The Policy Gamble That Paid Off

A few years back, several West African governments made a bet that looked risky at the time: stop just shipping raw nuts abroad and force more processing to happen at home. Benin went furthest, banning raw cashew exports outright in 2024 and funnelling everything toward its Glo-Djigbé Industrial Zone, a processing hub built with backing from the World Bank and African Development Bank. Sierra Leone rolled out tax holidays for processors. Burkina Faso redirected a big chunk of its crop, roughly 200,000 metric tonnes, straight into domestic factories instead of letting it leave the country unprocessed.

It’s not that every country took the same approach. Côte d’Ivoire didn’t ban exports; instead, it created purchasing windows that give local processors first access to the crop during the season. Ghana went a softer route with regulation rather than restriction. But the direction of travel across the region is the same: keep more of the value inside Africa instead of shipping it off cheaply and buying it back expensively as finished kernels.

And it’s working. Processing capacity across the continent has grown enormously. Installed capacity in places like Côte d’Ivoire went from under 70,000 metric tonnes a decade ago to well over 400,000 metric tonnes now. Kernel exports out of Côte d’Ivoire alone are more than five times what they were just five years ago, putting the country in third place globally for kernel output, behind only Vietnam and India.

Quality That Holds Up Under Pressure

None of this would matter if the nuts themselves weren’t good. Buyers care about kernel outturn ratio, basically how much usable kernel you get out of a given weight of raw nuts, and several African origins perform strongly here. Tanzania is known for large nut sizes and good early-season availability. Burkina Faso’s drought-resistant crop tends to produce hard shells and solid kernel colour. Even smaller producers like The Gambia, despite modest volumes, are prized for low moisture content and high yield.

There’s also a growing push toward traceability and certification, partly driven by European buyers who now expect it. Traceable, certified African kernels are fetching real premiums in markets like Germany and the Nordic countries, where shoppers are willing to pay more for cashews they can trace back to a specific region or cooperative. That’s pushed African processors to invest in food safety standards that used to be seen as an Asian processor advantage.

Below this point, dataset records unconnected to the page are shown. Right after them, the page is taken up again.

We ran DFT-PBEsol on Ir4SiGe (P-6m2) and found that its atomic volume is 13.9 Å³ per atom. We ran DFT-PBEsol on Ni2PdCo2Fe5 (P4/mmm) and found that its atomic volume is 11.5 Å³ per atom.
Computed values

Compound & Symmetry & Method & Mixing enthalpy with respect to F-43m NbCoSi and F-43m TaCoSi [meV/atom] \\
\hline
ordered Ta$_{0.5}$Nb$_{0.5}$CoSi & P-4m2 & DFT (LDA) & -0.291 \\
Simulation summary

Nb3Ca2SrO9 (P-3m1, no. 164) / r2SCAN / crystal density: 5.062 g/cm^3 / avg. NN distance rNN: 2.155 Å / a-axis lattice constant: 5.672 Å / c-axis lattice parameter: 6.953 Å / average distance from Sr to its 12 nearest neighbors: 2.849 Å / average distance from Ca to its 12 nearest neighbors: 2.832 Å
NaGaTe2 (I-42d) / PBEsol / crystal density: 4.373 g/cm^3 / avg. NN distance rNN: 2.736 Å / a-axis lattice constant: 7.173 Å / c-axis lattice parameter: 10.27 Å / average distance from Na to its 4 nearest neighbors: 3.103 Å
Cd3Zn3S2SeTe3 (Cm, no. 8) / HSE06 / crystal density: 5.304 g/cm^3 / avg. NN distance rNN: 2.526 Å / a-axis lattice constant: 14.21 Å / lattice constant b: 4.269 Å / c-axis lattice parameter: 12.07 Å / angle β between the conventional lattice vectors a and c: 115.1 °
GaAl3Se2S2Te2 (P1, no. 1) / r2SCAN / crystal density: 3.817 g/cm^3 / a-axis lattice constant: 7.209 Å / lattice constant b: 7.211 Å / c-axis lattice parameter: 7.220 Å / average distance from Ga to its 4 nearest neighbors: 2.429 Å / average distance from Al to its 4 nearest neighbors: 2.422 Å
GaAl3Pt4Mg2 (Pmm2, no. 25) / r2SCAN / crystal density: 9.794 g/cm^3 / avg. NN distance rNN: 2.580 Å / average distance from Ga to its 4 nearest neighbors: 2.560 Å / average distance from Al to its 4 nearest neighbors: 2.605 Å
Ba2H2Br3Cl (Pm, no. 6) / r2SCAN / crystal density: 4.077 g/cm^3 / avg. NN distance rNN: 2.537 Å / a-axis lattice constant: 5.370 Å / lattice constant b: 5.456 Å / c-axis lattice parameter: 7.672 Å / angle β between the conventional lattice vectors a and c: 90.71 °
TiHf2La4O12 (R-3, no. 148) / HSE06 / crystal density: 7.725 g/cm^3 / avg. NN distance rNN: 2.083 Å / a-axis lattice constant: 5.706 Å / c-axis lattice parameter: 26.36 Å / average distance from Ti to its 6 nearest neighbors: 1.974 Å / average distance from Hf to its 6 nearest neighbors: 2.079 Å
K4LiAg3Ti2S8 (P1) / r2SCAN / crystal density: 3.122 g/cm^3 / avg. NN distance rNN: 2.520 Å / a-axis lattice constant: 7.255 Å / lattice constant b: 8.148 Å / c-axis lattice parameter: 8.320 Å / average distance from Ag to its 3 nearest neighbors: 2.531 Å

{"formula": "chromium fluoride CrF3", "sg": "R-3c", "case": "NM calculation", "xc": "PBEsol", "energy relative to the ferromagnetic start [meV per Cr atom]": 1492}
Task: estimate the a learned potential (on structures that it relaxed and DFT didn't) result for calcite-type ScBO₃ (#167) (ion: H, by: interstitial, directions: 3).
Answer: migration barrier for interstitial H in all three directions, by a learned potential 1.220 eV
DFT results

* hexagonal perovskite Ba3MgIr2O9: r²SCAN bulk modulus B0 121 GPa
* ordered Ta0.2Nb0.8C in Immm: r²SCAN heat of formation -0.6 eV atom⁻¹
* NaInCl3 in P21, temperature: 900, bands: hse06, carriers: electrons, doping: 19: strained cells' levels (r2SCAN, without spin-orbit coupling) electron deformation potential 1.5 eV
* AgGa2AsSe2 in I-4m2: HSE06 computed minimum direct band gap 0.87 eV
DFT results

B1WC run on trigonal SbTe (P-3m1, trigonal), manganese on the antimony site (MnSb) (site 1 of 3), site fraction 1/18 (remark: doubtful: the moment doesn't fit the electron count, so bands are partly filled on this k-mesh) finished: calculated largest spacing between adjacent energy levels near the Fermi level = 0.219 eV, calculated ε(lowest unoccupied) − ε(highest occupied) = 0.000 eV, net magnetic moment of the simulation cell (spin only) = 4.5 μ_B, max. atomic spin moment ms = 4.371 μ_B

DFT results

Formula & Space group & Theory & Maximum local magnetic moment [Bohr magnetons] & net magnetization [T] & Ferromagnetic stabilization energy relative to the lowest competing magnetic order [meV per magnetic atom] \\
\hline
PbCuO2 & Imma & DFT-HSE06 & 0.70 & 0.00 & -42 \\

Calculated properties

Calculations on a pair made of lutetium substituting for hafnium and scandium substituting for hafnium in monoclinic hafnium(IV) oxide with PBE0 (remark: the host may rearrange around Lu_Hf–Sc_Hf(+2); the host may rearrange around Sc_Hf(+1)) yield an E$_b$ (energy cost of separating the pair) for Lu$_{Hf}$ (q = +1) + Sc$_{Hf}$ (q = +1) → (Lu$_{Hf}$–Sc$_{Hf}$) (q = +2) of 0.91 eV.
At the PBE+U level, the potassium titanium vanadium fluoride KTi2VF10 (space group Fdd2) shows a volume of 15.7 Å³/atom.
At the PBE+U level, LiCoVF6 (space group P321) shows a volume of 11.3 Å³/atom.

Ca2TiRuO6 in P21/c by r2SCAN => calculated band gap 0.00 eV
YMnIn in #74 by r2SCAN => calculated band gap 0.00 eV
YBeAl in #194 by r2SCAN => calculated band gap 0.00 eV
ZrPtGe in #62 by HSE06 => calculated band gap 0.00 eV
Sr3Ru2O7 in I4/mmm by r2SCAN => calculated band gap 0.00 eV
KBrO3 in R3m by r2SCAN => calculated band gap 4.20 eV
Rb2KYBr6 in #14 by HSE06 => calculated band gap 5.37 eV
Ba5Lu2Hf5O18 in #4 by HSE06 => calculated band gap 5.06 eV
PdCl3 (palladium trichloride) in #167 by HSE06 => calculated band gap 0.57 eV
AgAuF4 (silver tetrafluoroaurate) in #71 by HSE06 => calculated band gap 3.21 eV
Ra2TiO4 in #12 by HSE06 => calculated band gap 4.98 eV
1T-LiTiS2 in P-3m1 by HSE06 => calculated band gap 0.88 eV
RbLiMnO2 in #38 by PBEsol => calculated band gap 0.57 eV
CeAuGa in Imm2 by r2SCAN => calculated band gap 0.00 eV
Zr5Os3 in #193 by r2SCAN => calculated band gap 0.00 eV
villiaumite (sodium fluoride) by DD-r2SCANH => calculated band gap 13.16 eV [lab value: band gap = 12.0 eV (298 K, approximate value)]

What’s Changing the Competitive Picture

The traditional processing hubs haven’t been standing still, to be fair. Vietnam has leaned harder on Cambodia as a raw material source, and both India and Vietnam have invested in mechanised shelling and optical sorting that have lifted their kernel recovery rates. But even with those upgrades, African supply has become too large and too important to route around. As more processing capacity comes online across West and East Africa, African kernels are starting to compete directly with Vietnamese and Indian output rather than simply feeding it.

There’s a flip side worth mentioning, honestly: Africa still only processes a fraction of what it grows, and things like irregular raw nut supply, working-capital shortages, and inconsistent enforcement against smuggling continue to hold back full utilisation of existing processing plants. This isn’t a story of Africa having already won the race. It’s a story of an origin that’s closing the gap fast and changing the terms of competition as it goes.

Where This Leaves Buyers

For anyone sourcing raw cashew nuts or kernels, the practical takeaway is simple: African origins deserve a bigger seat at the sourcing table than they might have got a decade ago. The combination of staggered harvest windows, improving quality control, aggressive government-backed processing investment, and genuinely competitive kernel output means African supply isn’t just a backup plan anymore. It’s often the smartest place to start.

The cashew map isn’t finished being redrawn. But right now, Africa’s the one holding the pen.